# [Task statement]
From the passage on accidental HMOs below, please list every type of shared facility named in the definition of a House in Multiple Occupation.

# [Passage shown]
Hazel de Kloe is a property expert who regularly blogs. Her articles are relevant and enjoyable and we hope they are of use to you. This time, she brings you some handy tips about running accidental HMOs.
An interesting occurrence happened to me earlier this month which I thought would make a great topic to write about in this month’s article. Most landlords operate standard Buy-to-Let properties in their portfolios, but some also have HMO property. In case you’re not sure what an HMO property is, let me explain. An HMO is a property which is run as a House of Multiple Occupation. The proper definition is as follows:
Your property is a House in Multiple Occupation (HMO) if both of the following apply:
- At least 3 tenants live there, forming more than 1 household
- You provide shared toilet, bathroom or kitchen facilities with other tenants
(There are actually several types of HMO, however, I won’t go into that here. The information is easy enough to obtain online or from your local authority.)

# [Data listing]

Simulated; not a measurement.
{"formula": "Mg2ScCr3S8", "space_group": "R-3m", "property": "band gap", "method": {"name": "HSE06, without phonons or spin–orbit coupling", "program": "dft", "known_error": "In our tests on 44 magnetic insulators of 3d metals, HSE06 missed the measured gap, mostly an edge of absorption, by 0.7 eV on average, and was usually too wide."}, "notes": ["Whether the gap is direct is judged in the zone of the magnetic cell, which is twice as large as the crystal's primitive cell and folds its bands.", "HSE06 can open a false gap in a magnetic chalcogenide, pnictide or intermetallic compound of V, Cr, Fe, Co or Ni that is really a metal, or make a real gap far too wide: in one of our tests three times the measured one.", "Excitations within a partly filled d shell can absorb light far below this gap.", "The remaining notes are on the crystal's structure and ground state.", "r²SCAN can choose the wrong magnetic order, or give one to a crystal that really has none."], "structure": {"cell": {"a": 7.28, "c": 17.864}, "sites": [["Mg", "6c", 0, 0, 0.3756], ["Sc", "3a", 0, 0, 0], ["Cr", "9d", 0.5, 0, 0.5], ["S", "6c", 0, 0, 0.2374], ["S", "18h", 0.1549, 0.8451, 0.0919]], "relaxed_in": "r²SCAN", "starting_structure": "a calculated one from the Materials Project"}, "values": {"band_gap_eV": 2.63, "gap_type": "indirect", "least_direct_gap_eV": 2.89}, "ground_state": {"method": "r²SCAN", "program": "dft", "energy_above_hull_meV_per_atom": 21, "band_gap_eV": 1.87, "magnetic_order": "antiferromagnetic"}, "run_times": {"this_property": ["HSE06 single point with band energies (28 atoms, 16 k-points, bands at 4 k-points, spin-polarised): 80 s on 16 vCPUs (AMD EPYC)."]}}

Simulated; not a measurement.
{"formula": "K2CuNbS4", "space_group": "Fddd", "property": "the gap, split-off energies, and Rashba and valley splittings of an insulator", "method": {"name": "a study of the band edges with spin–orbit coupling, starting from the crystal as relaxed in r²SCAN+rVV10", "program": "dft", "settings": {"functional": "r2SCAN"}, "run_in": "r²SCAN with spin–orbit coupling", "as_run": ["The DFT code calculated the crystal again in r²SCAN with spin–orbit coupling, self-consistently and with no atom moved."], "in_general": "The DFT code finds the band edges self-consistently with spin–orbit coupling, on the ground state's structure. A Rashba or other linear coefficient is half the slope at which the spins' branches part, from where time reversal joins them. In r²SCAN, split-off energies lie typically 5% under the measurements in Carrier and Wei (arXiv:cond-mat/0403409). One giant Rashba splitting matches Sakano's photoemission (arXiv:1205.3005). The gaps are too narrow. The DFT code gives the levels and spins. Our own scripts take their differences and slopes, and take the crystal field out of a split-off energy by Hopfield's model."}, "notes": ["The DFT code calculated the crystal again in r²SCAN with spin–orbit coupling, self-consistently and with no atom moved.", "The crystal has an inversion, which with time reversal keeps every level twofold, so no band's spins are split."], "values": {"band_gap_with_spin–orbit_coupling_in_r²SCAN_in_eV": 2.2, "split-off_energy_of_the_valence_edge_in_r²SCAN_in_eV": null, "spin_splitting_at_the_valence_edge_in_r²SCAN_in_meV": 0, "linear_coefficient_of_the_valence_edge's_spin_splitting_in_r²SCAN_in_eV_Å": 0, "share_of_Rashba's_pattern_in_the_valence_edge's_spins_in_r²SCAN_in_%": 0, "share_of_the_valence_edge's_spins_on_one_axis_in_r²SCAN_in_%": null, "overall_share_of_the_valence_edge's_spins_on_one_axis_in_r²SCAN_in_%": null, "split-off_energy_of_the_conduction_edge_in_r²SCAN_in_eV": null, "spin_splitting_at_the_conduction_edge_in_r²SCAN_in_meV": 0, "linear_coefficient_of_the_conduction_edge's_spin_splitting_in_r²SCAN_in_eV_Å": 0, "share_of_Rashba's_pattern_in_the_conduction_edge's_spins_in_r²SCAN_in_%": 0, "share_of_the_conduction_edge's_spins_on_one_axis_in_r²SCAN_in_%": null, "overall_share_of_the_conduction_edge's_spins_on_one_axis_in_r²SCAN_in_%": null, "valley_splitting_of_the_valence_edge_in_r²SCAN_in_meV": 0}, "structure": {"origin_choice": 2, "cell": {"a": 5.525, "b": 12.969, "c": 22.868}, "sites": [["K", "16g", 0.125, 0.125, 0.446], ["Cu", "8a", 0.125, 0.125, 0.125], ["Nb", "8b", 0.125, 0.125, 0.625], ["S", "32h", 0.1196, 0.2732, 0.9313]], "relaxed_in": "r²SCAN+rVV10", "starting_structure": "a measured one from the Crystallography Open Database"}, "notes_on_the_results": {"notes": ["Band gap with the coupling: 2.20 eV, indirect, from a point near k = (0.48, 0.02, 0.19) to a point near k = (0, 0, 0.67), against 2.21 eV without it. Here k is in the reciprocal axes of the conventional cell.", "Without the coupling, neither edge is a threefold level that lies clear of the other bands, so no split-off energy is given."]}, "run_times": {"this_calculation": ["r²SCAN single point (16 atoms, 20 k-points): 14 s on 4 vCPUs (Intel Xeon).", "r²SCAN single point (16 atoms, 160 k-points): 7 s on 16 vCPUs (AMD EPYC).", "r²SCAN single point with band energies (16 atoms, 20 k-points, bands at 44 k-points): 7 s on 16 vCPUs (AMD EPYC).", "r²SCAN single point with band energies, 2 runs (16 atoms, 20 k-points): 8 s (bands at 7 k-points) and 12 s (bands at 27 k-points) on 4 vCPUs (Intel Xeon).", "r²SCAN+SOC single point with band energies (16 atoms, 20 k-points, with a search for the band edges over many further k-points): 21 s on 16 vCPUs (Intel Xeon).", "Together these used 12 vCPU-minutes."]}}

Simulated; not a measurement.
{"formula": "Rb2YInCl6", "space_group": "P2_1/c", "property": "band gap", "method": {"name": "HSE06, without phonons or spin–orbit coupling, but for the values that name the coupling", "program": "dft"}, "notes": ["Coordinates of k are in the reciprocal axes of the conventional cell."], "structure": {"cell": {"a": 7.343, "b": 8.146, "c": 12.68, "beta": 122.44}, "sites": [["Rb", "4e", 0.2883, 0.084, 0.7509], ["Y", "2a", 0, 0, 0], ["In", "2d", 0.5, 0, 0.5], ["Cl", "4e", 0.1128, 0.044, 0.2329], ["Cl", "4e", 0.2216, 0.7223, 0.0623], ["Cl", "4e", 0.344, 0.1672, 0.0467]], "relaxed_in": "r²SCAN+rVV10", "starting_structure": "a calculated one from the Alexandria database"}, "values": {"band_gap_eV": 4.32, "gap_type": "direct", "valence_top_at": "zone-boundary point k = (0.5, 0, 0)", "conduction_bottom_at": "zone-boundary point k = (0.5, 0, 0)", "least_direct_gap_eV": 4.32, "band_gap_with_spin_orbit_eV": 4.28}, "ground_state": {"method": "r²SCAN+rVV10", "program": "dft", "energy_above_hull_meV_per_atom": 35, "band_gap_eV": 3.69, "magnetic_order": "none"}, "notes_on_the_results": {"notes": ["The valence bands are as high at the zone-boundary point k = (0, 0.5, 0.5), to within 0.01 eV.", "The gap with spin–orbit coupling is HSE06's, less the 0.04 eV that the coupling takes from the gap in r²SCAN on this structure."], "on_the_method": {"known_error": "In our tests on ten ionic halides to which it gave 4 to 6 eV, HSE06 was 1.1 to 2.6 eV narrower than the measured band gap."}}, "run_times": {"this_property": ["HSE06 single point with band energies (20 atoms, 12 k-points, bands at 8 k-points): 23 s on 16 vCPUs (AMD EPYC).", "r²SCAN single point (20 atoms, 18 k-points): 18 s on 4 vCPUs (Intel Xeon).", "r²SCAN single point (20 atoms, 60 k-points): 14 s on 16 vCPUs (Intel Xeon).", "r²SCAN single point with band energies, 2 runs (20 atoms, 18 k-points): 7 s (bands at 34 k-points) and 13 s (bands at 69 k-points) on 16 vCPUs (AMD EPYC).", "r²SCAN+SOC single point with band energies (20 atoms, 18 k-points, with a search for the band edges over many further k-points): 17 s on 16 vCPUs (AMD EPYC).", "Together these used 21 vCPU-minutes.", "Of these, the runs added for a study of the band edges with spin–orbit coupling (methods run: r²SCAN, r²SCAN+SOC) used 15 vCPU-minutes.", "A calculation may also rest on runs that weren't added for it."]}}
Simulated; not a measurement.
{"formula": "CrCl3·6H2O", "space_group": "C2/c", "property": "Bader charges", "method": {"name": "r²SCAN+U+rVV10 (U = 1 eV on Cr), with Bader's analysis of the density", "program": "our DFT code", "known_error": "In our tests on over 100 crystals, our DFT code's and VASP's mean charges of an element differed by 0.01 e in the median, and by about 0.3 e at most, in perchlorates, where our DFT code's match a calculation with all the electrons."}, "notes": ["Sites are numbered by element in the order of the structure's list, and are given only where an element's atoms differ by 0.05 e or more.", "A Bader charge is not an oxidation state: in a salt it's usually smaller, and in an alloy it also counts how the atoms share the space.", "Our own script averages the atoms' charges, and gives any maximum of the density on a bond between two like atoms of a non-metal or metalloid to those atoms.", "The remaining notes are on the crystal's structure and ground state.", "In our tests on oxides, the gap in r²SCAN with a U missed measured ones by 0.5 eV on average, and was about as often too wide as too narrow.", "r²SCAN+U+rVV10 can choose the wrong magnetic order, or give one to a crystal that really has none."], "caution": "The crystal's structure or ground state is in some doubt; see the notes after the results.", "structure": {"cell": {"a": 12.068, "b": 6.496, "c": 11.562, "beta": 94.58}, "sites": [["Cr", "4c", 0.25, 0.25, 0], ["O", "8f", 0.1044, 0.1891, 0.0657], ["O", "8f", 0.0786, 0.2451, 0.5679], ["O", "8f", 0.1982, 0.4774, 0.4365], ["H", "8f", 0.0366, 0.2081, 0.0106], ["H", "8f", 0.0887, 0.2609, 0.1375], ["H", "8f", 0.0662, 0.31, 0.642], ["H", "8f", 0.1514, 0.4789, 0.3633], ["H", "8f", 0.1127, 0.1118, 0.5864], ["H", "8f", 0.1601, 0.3865, 0.4901], ["Cl", "4e", 0, 0.4439, 0.25], ["Cl", "8f", 0.1854, 0.0838, 0.8319]], "relaxed_in": "r²SCAN+U+rVV10 (U = 1 eV on Cr)", "starting_structure": "a calculated one from the Materials Cloud three-dimensional crystals database, as copied in the data set Massive Atomic Diversity"}, "values": {"mean_charges_e": {"Cr": 1.85, "O": -1.25, "H": 0.64, "Cl": -0.69}, "charges_of_unlike_sites_e": {"Cl1": -0.73, "Cl2": -0.67}, "mean_basin_volumes_Å3": {"Cr": 8.2, "O": 16.2, "H": 1.8, "Cl": 32.9}}, "ground_state": {"method": "r²SCAN+U+rVV10", "program": "our DFT code", "energy_above_hull_meV_per_atom": 0, "magnetic_order": "ferromagnetic", "kind_of_order_is_decided_in_this_method": false}, "notes_on_the_results": {"notes": ["The remaining notes are on the crystal's structure and ground state.", "The magnetic order is undecided, since the lowest states are too close to rank with confidence.", "The gap depends on the order: in r²SCAN+U+rVV10 and on the same k-points, another state, with opposed spins and no net moment, has a gap that is 0.13 eV wider."]}, "run_times": {"this_property": ["Our DFT code, r²SCAN+U+rVV10 single point with Bader charges (44 atoms, 96 k-points, spin-polarised): 64 s on 16 vCPUs (AMD EPYC)."]}}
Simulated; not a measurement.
{"formula": "Li2BeCl4", "space_group": "Pnma", "property": "large polarons", "method": {"name": "r²SCAN, by Fröhlich's model and Feynman's solution of it, from the band masses, the Born charges and the vibrations at Γ", "program": "dft", "known_error": "In our tests on six simple semiconductors and halides, the electrons' coupling lay within 20% of the value that follows from measurements in five (listed by Devreese, arXiv:cond-mat/0004497) and was half of it in CuCl (whose measured phonon we took from memory), and holes, edges of d or f bands and compounds of Pb, Bi or Po weren't tested."}, "notes": ["Masses are in electron masses, at the polar phonons' energy from each band edge, and α is the Fröhlich coupling. The model leaves out short-range forces, which can trap a carrier whatever its α.", "Here k is in the reciprocal vectors of the cell that is given.", "The remaining notes are on the crystal's structure and ground state.", "The gap of a halide in r²SCAN is typically 25 to 35% too narrow, by our tests."], "values": {"electron_frohlich_coupling": 2.86, "electron_polaron_binding_meV": 140, "electron_polaron_mass_m_e": 0.9, "hole_frohlich_coupling": 5.67, "hole_polaron_binding_meV": null, "hole_polaron_mass_m_e": null, "mean_longitudinal_polar_phonon_meV": 47}, "structure": {"cell": {"a": 12.469, "b": 7.301, "c": 5.792}, "sites": [["Li", "4a", 0, 0, 0], ["Li", "4c", 0.2317, 0.25, 0.4904], ["Be", "4c", 0.4114, 0.25, 0.8967], ["Cl", "4c", 0.0633, 0.25, 0.7389], ["Cl", "4c", 0.4096, 0.25, 0.2426], ["Cl", "8d", 0.1633, 0.5269, 0.2571]], "relaxed_in": "r²SCAN", "starting_structure": "a calculated one from the Materials Cloud three-dimensional crystals database, as copied in the data set Massive Atomic Diversity"}, "ground_state": {"method": "r²SCAN", "program": "dft", "energy_above_hull_meV_per_atom": 0, "magnetic_order": "none"}, "notes_on_the_results": {"notes": ["ε∞ is 2.73 and ε₀ is 7.60, and 1/ε∞ − 1/ε₀, as a mean over directions, is 0.234. The longitudinal polar modes that screen most lie between 31 and 77 meV.", "Electrons, at Γ: the conductivity mass is 0.50, and α uses ⟨√m⟩² = 0.50. Summed over the polar modes, α is 2.86, and with a mean phonon of 47 meV the length √(ħ/2mω) is 12.7 Å. The polaron is bound by 140 meV, and its mass is 0.90.", "Holes, at Γ: the conductivity mass is 2.1, and α uses ⟨√m⟩² = 2.0. Summed over the polar modes, α is 5.67, and with a mean phonon of 47 meV the length √(ħ/2mω) is 6.4 Å. The polaron is bound by 298 meV, and its mass is 14. The polaron's binding and mass count as no value, since so strongly coupled a carrier may well trap itself and hop, which a large polaron's model doesn't describe. Another valley at a point near k = (0, 0, 0.42), 0.11 eV further from the gap, is left out."]}, "run_times": {"this_property": ["r²SCAN DFPT Γ-point phonons, permittivity and Born charges with their ground state (28 atoms, 16 k-points, further k-points of its own for the field's response): 97 s on 16 vCPUs (Intel Xeon).", "r²SCAN single point with band energies (28 atoms, 16 k-points, bands at 56 k-points): 21 s on 16 vCPUs (Intel Xeon).", "r²SCAN single point with band energies, 3 runs (28 atoms, 16 k-points): from 18 s (bands at 8 k-points) to 26 s (bands at 4 k-points) on 4 vCPUs (Intel Xeon), summing to 63 s.", "Together these used 36 vCPU-minutes."]}}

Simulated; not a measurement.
{"formula": "Ca4AsPO", "space_group": "I4mm", "property": "second-order optical susceptibility", "method": {"name": "r²SCAN perturbation theory to third order, for the electrons at low frequency with the ions held", "program": "The DFT code, with our own scripts for the figures over directions", "known_error": "In our tests on 17 crystals with gaps over 1.5 eV in r²SCAN, a main entry was typically 15% from the one measured with infrared light and at worst 3 times it, in NaNO₂, and small entries were far rougher."}, "notes": ["The response has local fields but no excitons, and keeps r²SCAN's own gap, which is about 1.7 eV on its k-mesh, though a mesh can miss the band edges.", "d is half of χ⁽²⁾, in Voigt's notation with x, y and z along a, b and c. Symmetry, and Kleinman's at low frequency, gives the entries that aren't listed, and all change sign in the inverted crystal.", "A powder's d is Kurtz and Perry's root mean square over orientations, which ignores phase matching. The largest d is a size, without its sign.", "Miller's ratio is the powder's d over the cube of the mean linear susceptibility.", "The remaining notes are on the crystal's structure and ground state.", "The gap in r²SCAN is typically 20 to 30% too narrow, by our tests."], "structure": {"cell": {"a": 4.508, "c": 15.245}, "sites": [["Ca", "2a", 0, 0, 0], ["Ca", "2a", 0, 0, 0.3455], ["Ca", "4b", 0, 0.5, 0.1679], ["As", "2a", 0, 0, 0.8071], ["P", "2a", 0, 0, 0.5342], ["O", "2a", 0, 0, 0.164]], "relaxed_in": "r²SCAN", "starting_structure": "a calculated one from the Alexandria database"}, "values": {"powder_d_pm_per_V": 1.03, "largest_d_with_pump_and_harmonic_polarised_alike_pm_per_V": 1.97, "light_polarised_for_that_d": "along c", "d_pm_per_V": {"d33": 1.97, "d31": -0.92}, "refractive_indices_for_light_polarised": {"across c": 2.618, "along c": 2.53}, "miller_ratio_pm_per_V": 0.006}, "ground_state": {"method": "r²SCAN", "program": "dft", "energy_above_hull_meV_per_atom": 1, "magnetic_order": "none"}, "run_times": {"this_property": ["r²SCAN DFPT Raman tensors and χ⁽²⁾ with their ground state (7 atoms, 5×5×5 k-mesh, 12×12×12 k-mesh for the density and further k-points of its own for the field's response): 3.4 min on 16 vCPUs (Intel Xeon)."]}}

# [Exercise response]
- Toilet
- Bathroom
- Kitchen